According to the post about taxes, what effective tax rate on future consumption results from the income tax in its example?

## EXTRACT

# # # # #

It’s clear from my comment sections that people just don’t understand taxes. In this post I’ll try to explain a few basic concepts, so that we can have an intelligent discussion.
The biggest confusion is that people don’t understand why capital income should not be taxed, and why a wage tax is equivalent to a consumption tax. Consider someone with $100,000 in income, who can choose to consume, or invest in a fund that will double in value over 20 years. Suppose we want to raise revenue with a present value of $20,000, from this person. We could have a wage tax of 20%, and raise $20,000 right now. Let’s also assume that this person decided to spend 1/2 of his after-tax income—leading to $40,000 in consumption today, and save the other $40,000, leading to $80,000 in consumption in 20 years. Note that both current and future consumption are reduced by 20% relative to the no tax case.
Alternatively, we could directly tax consumption at the same rate (say with a VAT). Let’s assume the person saved $50,000 and spent $50,000 on consumer goods. After paying VAT they consume $40,000 today, and the government gets the other $10,000. After 20 years the $50,000 saved turns into $100,000, but you must pay $20,000 in VAT, leaving consumption of $80,000. Exactly the same as with a wage tax. The total revenue to the government looks bigger, but is the same in present value terms.
In contrast, an income tax doubles taxes the money saved, once as wages, and again as capital income. So now it’s $40,000 consumption this year, and only $72,000 in 20 years ($80,000 minus 20% tax on the $40,000 in investment income), an effective tax rate of 28% on future consumption. And of course with inflation the effective real tax rate is still higher. Income taxes make no sense at all; if you want progressivity, tax big consumption more than little consumption.

# # # # #

## DATA EXCERPT
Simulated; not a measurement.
{"material": "amorphous SiO₂/largely crystalline HfO₂ with an oxide layer of 50% Ra and 50% Zr", "family": "dipole layers between amorphous silica and largely crystalline hafnia", "design": {"dopant": "Zr", "codopant": "Ra", "share": 50}, "added_cations_1e14_per_cm2": {"Ra": 3.63, "Zr": 3.63}, "method": "Learned potentials made this structure. NEP89 quenched the two films, and PET-MAD relaxed them, and then, with every mass set to 25 u, melted the middle of the stack at 5000 K, held it at 3200 K for 4.5 ps, cooled it to 1400 K in 9 ps and then to 100 K, and relaxed it. r²SCAN at 500 eV (PAW, Γ point, dipole correction) then relaxed it for up to 12 steps, towards 0.12 eV/Å. Atoms tagged 0 stayed where the potentials put them, and those tagged 2 moved as one body. The undoped stacks' and crystalline oxides' values were calculated beforehand in the DFT code, with the same PAW files. A threshold shift is the vacuum step of a blank, which is the same stack with a layer of HfO₂, less this stack's.", "check_against_measurements": "This method missed its check: for six elements, differences between mean shifts were 0.32 V off, where 0.25 was allowed and predicting no change gives 0.44. That supports a large change's direction, and not its size. The other quantities are unchecked. No measured shift was compared for Ra. No measured shift was compared for Zr.", "limits": "There is no silicon channel, gate metal or fixed charge, and the layer was put at the interface by hand. The potentials have no explicit long-range electrostatics. PET-MAD's energies favour large dipoles more than r²SCAN's do, so it probably exaggerates differences between layers. The slab's free faces can set its gap. The melt's height is fixed by an assumed volume for each oxide, which the added thickness mostly repeats.", "note": "This is one small glass. Its step scatters from glass to glass by 0.6 to 1.2 V, depending on the layer, so only the mean of many is a prediction. A state's shares are as the DFT code divides it among the atoms, and another division would give other shares.", "zero_of_the_shifts": "The blank only adds HfO₂ to HfO₂, which should shift nothing, yet its vacuum step lies 0.26 ± 0.05 V from that of the stack with no layer, for an unknown cause. So the zero of these shifts is unsure by about that much, and those from the blank were mostly more negative than the measured ones.", "threshold_shift_of_all_cells_V": {"mean": -0.737, "standard_error": 0.071, "cells": 128, "mean_from_the_stack_with_no_layer": -0.472}, "r2SCAN": {"vacuum_step_hafnia_less_silica_eV": -0.704, "slab_gap_eV": 4.328, "highest_filled_state_shares": {"O": 0.95, "Si": 0.01, "Hf": 0.02, "Ra": 0.01, "Zr": 0.02}, "lowest_empty_state_shares": {"O": 0.52, "Si": 0.06, "Hf": 0.34, "Ra": 0.06, "Zr": 0.02}, "threshold_shift_V": -1.191, "largest_force_left_eV_per_angstrom": 0.066, "dopants": {"Ra": {"effective_coordination_number": 5.6, "oxygen_bond_angstrom": 2.832, "share_of_its_oxygens_on_Si": 0.47, "share_of_its_oxygens_on_Hf": 0.47}, "Zr": {"effective_coordination_number": 5.03, "oxygen_bond_angstrom": 2.055, "share_of_its_oxygens_on_Si": 0.5, "share_of_its_oxygens_on_Hf": 0.33}}, "Si_O_Si_bridges": 42, "oxygens_on_one_Si": 13, "O_O_bonds": 0}, "structure_from_the_learned_potentials": {"cell_angstrom": [10.5, 10.5, 30.0], "elements": "O O O O Si Si O Si Si Si Si O O Si O O O O Si O O O Si O O O Si Si O Si Si Si Si O O O O Si O O O Si O Si O O O O Si O O O O O O Si Si O Si O O O O O Si O O O O Si O O Hf O O O O O O O O O O O O O O Hf O Hf O Hf O O Hf O O O O O Hf Hf O Hf O O O O O Hf O Hf Hf Hf O Hf O Hf O Hf O O O O O O Hf Hf Hf O Hf O O O Hf Hf Hf O O O O Hf Hf O O Ra O Zr O Zr Ra Zr Ra O O O Ra O Zr O O O O O", "tags": "11100110101111110100100100100100010101110111101110000011010011101010010111211112112221122211221212112121222222211222121212121112221211212112111211111111111111111111", "positions_angstrom": [[2.973, 5.443, 13.05], [7.488, 7.155, 13.488], [0.373, 5.895, 13.093], [1.158, 9.436, 7.544], [10.282, 9.322, 8.351], [6.14, 6.374, 13.041], [6.187, 0.455, 12.989], [3.871, 9.848, 6.859], [1.489, 4.724, 12.901], [7.702, 5.45, 6.81], [3.776, 0.228, 9.754], [3.838, 6.859, 10.843], [0.7, 6.573, 10.578], [8.403, 7.904, 17.069], [2.035, 7.797, 12.374], [10.163, 1.44, 10.862], [6.388, 6.367, 6.611], [0.838, 10.258, 12.467], [8.786, 3.986, 9.203], [4.925, 8.612, 6.689], [10.279, 4.503, 9.366], [4.45, 1.598, 9.18], [5.206, 7.167, 7.372], [9.689, 8.036, 12.262], [5.641, 7.363, 8.937], [8.546, 9.056, 5.771], [3.394, 6.917, 12.399], [4.771, 2.083, 7.667], [7.656, 3.997, 6.076], [1.081, 5.082, 10.052], [1.164, 9.407, 5.933], [3.706, 4.853, 8.267], [9.131, 0.048, 6.174], [4.847, 4.906, 9.455], [3.899, 6.18, 7.331], [8.268, 3.382, 10.607], [9.299, 10.493, 7.803], [8.646, 1.922, 11.288], [7.257, 8.947, 11.632], [4.74, 7.316, 13.245], [9.624, 7.906, 7.89], [0.524, 7.186, 12.08], [2.749, 0.457, 14.23], [8.234, 8.476, 12.869], [4.962, 10.176, 10.756], [0.422, 7.996, 5.525], [2.335, 0.544, 10.489], [6.227, 6.082, 11.4], [5.222, 6.346, 10.149], [3.931, 3.467, 7.435], [6.352, 2.299, 7.535], [4.395, 0.877, 6.624], [0.125, 0.099, 5.467], [2.744, 9.601, 5.674], [7.222, 9.096, 17.036], [0.763, 0.214, 10.919], [9.46, 7.758, 6.254], [1.261, 8.673, 14.642], [7.792, 2.586, 6.881], [8.871, 6.288, 6.034], [8.519, 2.16, 12.89], [7.459, 0.911, 10.766], [6.001, 5.052, 13.915], [8.246, 1.367, 5.892], [6.432, 10.354, 11.527], [8.867, 2.793, 8.092], [1.493, 4.187, 11.365], [2.251, 5.004, 8.966], [7.91, 5.144, 8.416], [1.319, 10.15, 14.026], [3.472, 9.816, 8.447], [0.158, 9.558, 9.923], [1.925, 2.591, 19.094], [6.037, 4.241, 18.697], [1.502, 9.533, 24.53], [3.294, 0.808, 18.852], [1.816, 9.705, 17.122], [6.071, 0.824, 18.724], [5.72, 5.952, 20.609], [6.745, 6.035, 24.533], [0.51, 9.516, 20.635], [7.41, 6.431, 17.106], [1.817, 7.783, 22.713], [9.56, 9.538, 24.48], [9.557, 6.042, 24.488], [0.781, 7.801, 18.764], [0.481, 2.558, 20.59], [5.598, 0.785, 24.102], [4.347, 4.292, 22.52], [8.189, 6.038, 23.011], [3.243, 9.577, 20.868], [4.637, 7.78, 20.424], [4.347, 0.785, 22.515], [7.073, 4.287, 22.717], [7.187, 5.997, 19.142], [7.072, 0.786, 22.717], [3.205, 5.999, 20.79], [4.303, 6.045, 24.478], [0.503, 6.074, 20.583], [0.778, 4.328, 18.816], [5.601, 4.287, 24.105], [4.602, 0.81, 20.395], [7.071, 7.787, 22.72], [4.583, 4.28, 20.374], [1.82, 0.785, 22.713], [9.599, 0.787, 22.527], [9.559, 2.536, 24.482], [6.746, 9.537, 24.533], [1.818, 4.289, 22.707], [2.935, 9.534, 22.997], [4.304, 9.538, 24.47], [9.863, 0.779, 20.459], [2.024, 9.538, 19.186], [0.355, 0.785, 24.108], [9.598, 4.289, 22.528], [5.597, 7.786, 24.106], [6.358, 1.742, 15.231], [0.355, 4.286, 24.109], [8.474, 6.055, 20.79], [0.352, 7.784, 24.111], [8.462, 9.535, 20.796], [1.501, 6.032, 24.531], [8.636, 0.848, 18.807], [1.502, 2.539, 24.524], [3.298, 4.274, 18.768], [5.76, 2.547, 20.605], [7.234, 2.535, 19.218], [2.938, 6.037, 23.0], [8.187, 9.537, 23.009], [4.304, 2.538, 24.469], [9.896, 4.319, 20.378], [6.746, 2.536, 24.529], [5.73, 9.61, 20.598], [3.2, 2.566, 20.803], [8.189, 2.536, 23.008], [9.909, 7.794, 20.41], [2.936, 2.538, 22.995], [8.611, 7.794, 18.79], [8.439, 2.507, 20.851], [9.6, 7.784, 22.527], [8.542, 4.206, 18.834], [1.971, 6.045, 19.063], [7.174, 9.565, 19.137], [4.347, 7.785, 22.517], [8.928, 1.785, 16.157], [5.097, 2.838, 12.841], [9.676, 9.259, 16.993], [0.929, 7.96, 16.508], [3.316, 7.847, 18.908], [7.96, 1.02, 14.482], [4.57, 5.185, 16.371], [2.035, 2.212, 15.129], [9.067, 4.566, 15.882], [1.164, 3.606, 13.976], [2.023, 6.306, 16.945], [3.794, 2.972, 15.185], [4.808, 10.449, 16.274], [1.42, 2.279, 16.997], [10.306, 0.626, 17.026], [8.395, 9.59, 13.999], [0.732, 0.779, 18.905], [0.385, 0.672, 14.925], [6.087, 7.778, 18.998], [9.578, 7.071, 16.196]]}, "structure_after_r2SCAN": {"cell_angstrom": [10.5, 10.5, 30.0], "elements": "O O O O Si Si O Si Si Si Si O O Si O O O O Si O O O Si O O O Si Si O Si Si Si Si O O O O Si O O O Si O Si O O O O Si O O O O O O Si Si O Si O O O O O Si O O O O Si O O Hf O O O O O O O O O O O O O O Hf O Hf O Hf O O Hf O O O O O Hf Hf O Hf O O O O O Hf O Hf Hf Hf O Hf O Hf O Hf O O O O O O Hf Hf Hf O Hf O O O Hf Hf Hf O O O O Hf Hf O O Ra O Zr O Zr Ra Zr Ra O O O Ra O Zr O O O O O", "tags": "11100110101111110100100100100100010101110111101110000011010011101010010111211112112221122211221212112121222222211222121212121112221211212112111211111111111111111111", "positions_angstrom": [[2.893, 5.52, 13.061], [7.503, 7.205, 13.38], [0.305, 6.05, 12.997], [1.158, 9.436, 7.544], [10.282, 9.322, 8.351], [6.148, 6.407, 12.982], [6.122, 0.424, 12.968], [3.871, 9.848, 6.859], [1.39, 4.849, 12.872], [7.702, 5.45, 6.81], [3.731, 0.252, 9.743], [3.822, 6.807, 10.808], [0.705, 6.65, 10.478], [8.181, 8.071, 16.852], [2.043, 7.879, 12.268], [10.068, 1.472, 10.788], [6.388, 6.367, 6.611], [0.789, 10.338, 12.385], [8.786, 3.986, 9.203], [4.925, 8.612, 6.689], [10.272, 4.525, 9.33], [4.45, 1.598, 9.18], [5.206, 7.167, 7.372], [9.66, 8.136, 12.077], [5.641, 7.363, 8.937], [8.546, 9.056, 5.771], [3.37, 6.95, 12.354], [4.771, 2.083, 7.667], [7.656, 3.997, 6.076], [1.059, 5.136, 10.018], [1.164, 9.407, 5.933], [3.706, 4.853, 8.267], [9.131, 0.048, 6.174], [4.868, 4.899, 9.42], [3.899, 6.18, 7.331], [8.234, 3.415, 10.592], [9.299, 10.493, 7.803], [8.557, 1.942, 11.26], [7.198, 8.974, 11.525], [4.737, 7.317, 13.183], [9.624, 7.906, 7.89], [0.516, 7.31, 11.964], [2.642, 0.64, 14.117], [8.22, 8.534, 12.738], [4.879, 10.178, 10.758], [0.422, 7.996, 5.525], [2.267, 0.623, 10.398], [6.239, 6.082, 11.36], [5.224, 6.331, 10.131], [3.931, 3.467, 7.435], [6.352, 2.299, 7.535], [4.395, 0.877, 6.624], [0.125, 0.099, 5.467], [2.744, 9.601, 5.674], [7.018, 9.289, 16.813], [0.706, 0.287, 10.855], [9.46, 7.758, 6.254], [1.203, 8.787, 14.506], [7.792, 2.586, 6.881], [8.871, 6.288, 6.034], [8.426, 2.181, 12.85], [7.358, 0.955, 10.728], [6.075, 5.104, 13.889], [8.246, 1.367, 5.892], [6.359, 10.373, 11.493], [8.867, 2.793, 8.092], [1.42, 4.266, 11.356], [2.251, 5.004, 8.966], [7.91, 5.144, 8.416], [1.242, 10.288, 13.947], [3.472, 9.816, 8.447], [0.143, 9.579, 9.906], [1.711, 2.801, 18.932], [5.82, 4.431, 18.491], [1.294, 9.74, 24.329], [3.109, 0.999, 18.657], [1.584, 9.903, 16.964], [5.886, 1.026, 18.547], [5.519, 6.146, 20.393], [6.536, 6.242, 24.332], [0.298, 9.699, 20.472], [7.151, 6.636, 16.889], [1.608, 7.99, 22.512], [9.352, 9.745, 24.279], [9.348, 6.249, 24.286], [0.579, 7.998, 18.598], [0.264, 2.763, 20.42], [5.389, 0.992, 23.9], [4.139, 4.5, 22.319], [7.981, 6.246, 22.81], [3.045, 9.79, 20.681], [4.445, 7.984, 20.228], [4.138, 0.993, 22.314], [6.864, 4.494, 22.516], [6.987, 6.18, 18.924], [6.863, 0.994, 22.516], [3.005, 6.207, 20.603], [4.094, 6.252, 24.277], [0.293, 6.28, 20.412], [0.581, 4.531, 18.668], [5.393, 4.494, 23.903], [4.411, 1.016, 20.19], [6.863, 7.994, 22.518], [4.384, 4.477, 20.163], [1.612, 0.992, 22.512], [9.391, 0.994, 22.326], [9.35, 2.744, 24.28], [6.537, 9.744, 24.332], [1.609, 4.496, 22.506], [2.726, 9.742, 22.796], [4.096, 9.745, 24.269], [9.655, 0.975, 20.273], [1.816, 9.73, 19.017], [0.146, 0.992, 23.907], [9.39, 4.496, 22.327], [5.388, 7.993, 23.904], [6.242, 1.893, 15.088], [0.147, 4.493, 23.907], [8.258, 6.269, 20.594], [0.144, 7.991, 23.91], [8.249, 9.728, 20.587], [1.293, 6.239, 24.33], [8.458, 1.045, 18.606], [1.293, 2.746, 24.323], [3.094, 4.481, 18.581], [5.563, 2.757, 20.412], [7.032, 2.745, 19.019], [2.729, 6.244, 22.798], [7.979, 9.744, 22.808], [4.096, 2.745, 24.268], [9.683, 4.527, 20.18], [6.537, 2.744, 24.327], [5.534, 9.819, 20.394], [3.001, 2.766, 20.614], [7.981, 2.744, 22.806], [9.696, 7.986, 20.206], [2.728, 2.745, 22.794], [8.411, 7.956, 18.568], [8.228, 2.703, 20.655], [9.391, 7.991, 22.326], [8.326, 4.413, 18.653], [1.765, 6.235, 18.887], [6.979, 9.765, 18.926], [4.138, 7.992, 22.316], [8.795, 1.97, 15.983], [4.976, 2.826, 12.943], [9.472, 9.443, 16.822], [0.693, 8.127, 16.355], [3.126, 8.056, 18.731], [7.823, 1.039, 14.421], [4.353, 5.438, 16.205], [1.84, 2.369, 15.062], [8.591, 4.778, 15.354], [0.954, 3.765, 13.936], [1.834, 6.523, 16.8], [3.588, 3.101, 15.202], [4.556, 10.688, 16.207], [1.174, 2.457, 16.896], [10.124, 0.808, 16.904], [8.411, 9.647, 13.852], [0.555, 0.965, 18.787], [0.259, 0.778, 14.814], [5.908, 7.985, 18.832], [9.359, 7.239, 15.99]]}, "run_times": ["melt and quench of 2 cells with the learned potential PET-MAD, 64 runs (164 atoms): 1,951 to 5,797 s each on 4 vCPUs (AMD EPYC, Intel Xeon).", "r²SCAN relaxation, 128 runs (164 atoms): 260 to 1,866 s each on 16 vCPUs (AMD EPYC, Intel Xeon).", "HSE06 single point, 4 runs (164 atoms): 632 to 1,075 s each on 16 vCPUs (AMD EPYC, Intel Xeon)."]}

# # # # #

## OUTPUT OF THE TASK
28%